Influence of Cu+ Substitution on the Structural, Ionic, and Thermal Transport Properties of Ag8-xCuxGeS6 Argyrodites

Argyrodite-type Ag- and Cu-based chalcogenides have garnered considerable attention due to their combination of both low lattice thermal conductivity and high ionic conductivity. While low lattice thermal conductivity is advantageous for thermoelectric applications, high ionic conductivity can lead to device instability. The independent tunability of these two transport properties would open new strategies for designing high-performance functional materials.
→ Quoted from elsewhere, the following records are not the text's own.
formula, symmetry, case, method, remark, result
Sc3IrIn2Al3, "P-62m, #189", -, ML-r2SCAN, -, bulk modulus B 97 GPa
AuAlSeS, "R3m, #160", vacant S site, ML-r2SCAN+rVV10 with HSE06 band edges, further charges may be stable, acceptor level (0/-) above Ev 1.6 eV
According to ML-r2SCAN+rVV10, amorphous Sn0.67La0.33O1.83 (remark: a learned potential made the glass) has a ρ of 6.40 g/cm3.

At the ML-DFT-r2SCAN level, amorphous Sn0.55Si0.34Al0.11O1.94 (remark: a learned potential made the glass) shows a low-frequency dielectric constant of 9.7.

According to ML-DFT-r2SCAN, a neutral vacancy on the Pt sublattice in aluminum platinum germanide Al2PtGe in P63/mmc, No. 194 (under platinum-rich conditions) has a ΔE_f of 3.38 eV.

According to ML-DFT-r2SCAN, MgSbB4 in P6/mmm, No. 191 has a compression modulus of 137 GPa.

Neural-network predictions for known or invented materials:

C22H24LiTi4O4 (P-1, triclinic) by ML-r²SCAN+rVV10 shifted to the HSE06 gap => Abbe number 13.1
Fm-3m HgF2(110) on P63/mmc MoSe2(0001) by ML-r²SCAN+rVV10 => interface dipole 0.99 eV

Learned estimates of DFT results for materials that may not exist.

When the (112) Ca2MgZn3Al4 surface [P-4m2] is calculated with ML-r²SCAN, the hydrogen adsorption energy calculated with the r²SCAN functional is -0.5 eV.

When the (0001) Dy3Ca surface [P6_3/mmc] is calculated with an ML model of the study of adsorption in HSE06+D4 (starting from r²SCAN's structures), the HSE06-D4 E_ad of H is -1.2 eV.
Properties predicted by machine learning for materials that may not exist (not calculations):

The (001) surface of Cu21Ga19 (P1) was studied in an ML model of the study of adsorption in HSE06+D4 (starting from r2SCAN's structures), where its E$_{ads}$(H) from HSE06+D4 equals -0.08 eV. a C$_{2}$H$_{5}$N$_{4}$O$_{3}$PZn(11$\bar{1}$) slab (No. 15) was studied in ML-DFT-r2SCAN, where its r2SCAN E$_{ad}$(NH$_{3}$) equals -1.01 eV. The (11-21) surface of MgRh6Bi4 (P-6m2) was studied in ML-RPBE, where its RPBE adsorption energy of N equals 0.15 eV. Within ML-RPBE, the (110) surface of Dy2Mn3Si4Mo9 (P42/n) is found to have a RPBE adsorption energy of N of -1.35 eV.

Approximate values from a learned model for possibly hypothetical materials (not calculations)

With ML-DFT (r2SCAN), we obtain for Cu2CdPSeS3 (Cm) an electron polaron binding energy Ep of 11 meV.

With ML-DFT (r2SCAN), we obtain for LaAuTeS (P21/c) an electron polaron binding energy Ep of 18 meV.

Calculations on La3BSe6 (Cmc21) with ML-r²SCAN+rVV10 and r²SCAN yield an electron polaron binding energy Ep of 48 meV.

With ML-DFT (r2SCAN), we obtain for SrCaC2O6 (Pmc21) an electron polaron binding energy Ep of 249 meV.

With ML-DFT (r2SCAN), we obtain for Cu2TeSe3 (P21/c) an electron polaron binding energy Ep of 5 meV.

With ML-DFT (r2SCAN), we obtain for Gd3SbO7 (Cmcm) an electron polaron binding energy Ep of 143 meV.

Calculations on MgCdSe2 (R3m) with ML-r²SCAN+rVV10 and r²SCAN yield an electron polaron binding energy Ep of 19 meV.

With ML-DFT (r2SCAN), we obtain for Cu2MgSiSeS3 (Cm) an electron polaron binding energy Ep of 17 meV.

With ML-DFT (r2SCAN), we obtain for BaBe2N2 (I4/mcm) an electron polaron binding energy Ep of 82 meV.

Calculations on BaTm2MgO5 (P1) with ML-DFT (r2SCAN) yield an electron polaron binding energy Ep of 188 meV.

With ML-DFT (r2SCAN), we obtain for CsCa2NH2 (P4bm) an electron polaron binding energy Ep of 122 meV.

With ML-DFT (r2SCAN), we obtain for Ga2SnS4 (P21/c) an electron polaron binding energy Ep of 59 meV.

formula & functional & remark & result \\
\hline
4H-SiC channel with an amorphous Y$_{0.8}$Ti$_{0.2}$O$_{1.16}$N$_{0.29}$ dielectric & ML-r2SCAN with hybrid band edges & a learned potential made the glass; this method failed a lab check & conduction-band offset ΔE$_{c}$ (Y$_{0.8}$Ti$_{0.2}$O$_{1.16}$N$_{0.29}$ relative to 4H-SiC) -0.13 eV \\
4H-SiC channel with an amorphous SmNbO$_{4}$ dielectric & ML-r2SCAN with hybrid band edges & a learned potential made the glass; this method failed a lab check; 4f levels left out & conduction-band offset ΔE$_{c}$ (SmNbO$_{4}$ relative to 4H-SiC) -0.22 eV \\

# Approximate values from a learned model for known or invented materials (not calculations)

Calculations on largely disordered Cu3Cr in contact with amorphous Al2O3, with 2 interfacial O atoms per nm² with ML-DFT (r2SCAN) (remark: a learned potential made the glass; this method failed a lab check) yield a metal gate effective work function of 4.61 eV.
With ML-DFT (r2SCAN), we obtain for PaTaNbB3O12 in Pm an effective hole mass of 2.64 m_0.
Calculations on the β-Al0.25In0.5Ga1.25O3/β-AlIn0.5Ga0.5O3 heterojunction (substrate: β-AlIn0.25Ga0.75O3(−201)) with an ML model of a dielectric-dependent hybrid with spin–orbit coupling (remark: this method failed a lab check) yield a valence band offset (first layer relative to the second layer) of 0.16 eV.
With ML-DFT (r2SCAN), we obtain for a neutral V_{Co} center in Rh3Co5 in Cmmm (Co-rich conditions) a formation energy E_f of 1.62 eV.
Calculations on the Si(001)–BeAu interface with ML-DFT (r2SCAN) yield an interface energy per unit area of 0.89 J/m².
With ML-DD-RSH-CAM, we obtain for Ca on Cu's site in Cu2HgGeS4 in Pmn21 (remark: further charges may be stable) a (+1/0) CTL above the VBM of 1.67 eV.
With ML-r2SCAN+rVV10, we obtain for amorphous Ga16Se65Te19 (remark: a learned potential made the glass) a density of 4.77 g/cc.
With ML-DFT (r2SCAN), we obtain for ScYCaO4 in P-62m a formation enthalpy of -3.61 eV atom⁻¹.
With ML-hybrid DFT (HSE06), we obtain for CsSbCl2F4 in P42/m a predicted E_gap of 5.20 eV.
Calculations on Pd4VNb2CsSb3Te in P-42m with ML-DFT (r2SCAN) yield a bulk modulus B_0 of 43.6 GPa.
Calculations on crystalline WZrC2 on amorphous HfO2 with 7 O/nm² between them with ML-DFT (r2SCAN) (remark: a learned potential made the glass; this method failed a lab check) yield a metal gate effective work function of 4.02 eV.
With ML-r2SCAN with HSE06 band edges, we obtain for a Cl_{Se} center in Li3PSe4 in Pmn21 (remark: further charges may be stable) a (0/−1) CTL above the VBM of 1.58 eV.
Calculations on the (010) face of Nb3Zn4Ca8SbO20F4 in P-1 with ML-r2SCAN+rVV10 yield a specific surface energy of 1.18 J/m².
Calculations on the 6H-SiC(0001)–TaCo3 interface with ML-r2SCAN with HSE06 band edges (remark: this method failed a lab check) yield an electron Schottky barrier of 1.25 eV.
With ML-DFT (r2SCAN), we obtain for LaSbS3 in P212121 an average LTC at room temperature excluding isotope scattering, from r2SCAN Boltzmann transport calculations of 0.87 W/mK.
Calculations on amorphous Cu4Ti89Zr7 with ML-DFT (r2SCAN) (remark: a learned potential made the glass) yield a density of 4.89 g/cc.
Calculations on SrSiTeWO9 in P-31c (at a temperature of 300 K) with ML-DFT (r2SCAN) yield a k_L (no isotope scattering) of 6.0 W/mK.
With ML-r2SCAN+rVV10, we obtain for Al7AsSe5 in I4mm a predicted E_gap of 0.00 eV.
With ML-DFT (r2SCAN), we obtain for KTh2TeN2 in P-3m1 a predicted E_gap of 0.00 eV.
With ML-DFT (r2SCAN), we obtain for Y3Mg8 in R-3m a shear modulus of 27.1 GPa.
With ML-r2SCAN+rVV10, we obtain for cubic NaF(100) deposited on X1-La2SiO5(100) (remark: this method failed a lab check) a work of separation of 0.61 J/m².
With ML-r2SCAN+rVV10, we obtain for amorphous Zr0.42Hf0.32La0.26OxNy (N/(N+O) = 0.18) (remark: a learned potential made the glass) a density of 6.97 g/cc.
With ML-DFT (r2SCAN), we obtain for Cu3SbSe3 in Pnma a bulk modulus B_0 of 50.3 GPa.
Calculations on SnCo(AsO4)F in C2/c with ML-r2SCAN+U yield an effective hole mass of 4.1 m_0.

This dual behavior emphasizes the importance of understanding the underlying structure-property relationships in these systems. In this study, we investigate the mixed-cation argyrodite solid solution series Ag8-xCuxGeS6 (0 ≤ x ≤ 8), focusing on how substitution of Ag+ with Cu+ influences their structure and transport properties. To elucidate the microscopic origins of thermal and ionic transport a combined experimental and theoretical approach is applied here. A two-channel analytical model reveals that both propagating phonons and diffuson-like modes contribute to heat transport. Our findings demonstrate that the low lattice thermal conductivity and high ionic conductivity arise from shared structural features, such as strong lattice anharmonicity and dynamic disorder, rather than from direct interdependency between the two transport mechanisms. This decoupling enables independent optimization of thermal and ionic transport, offering valuable insights for the design of materials in next-generation thermoelectrics, ionic thermoelectrics, and solid-state batteries.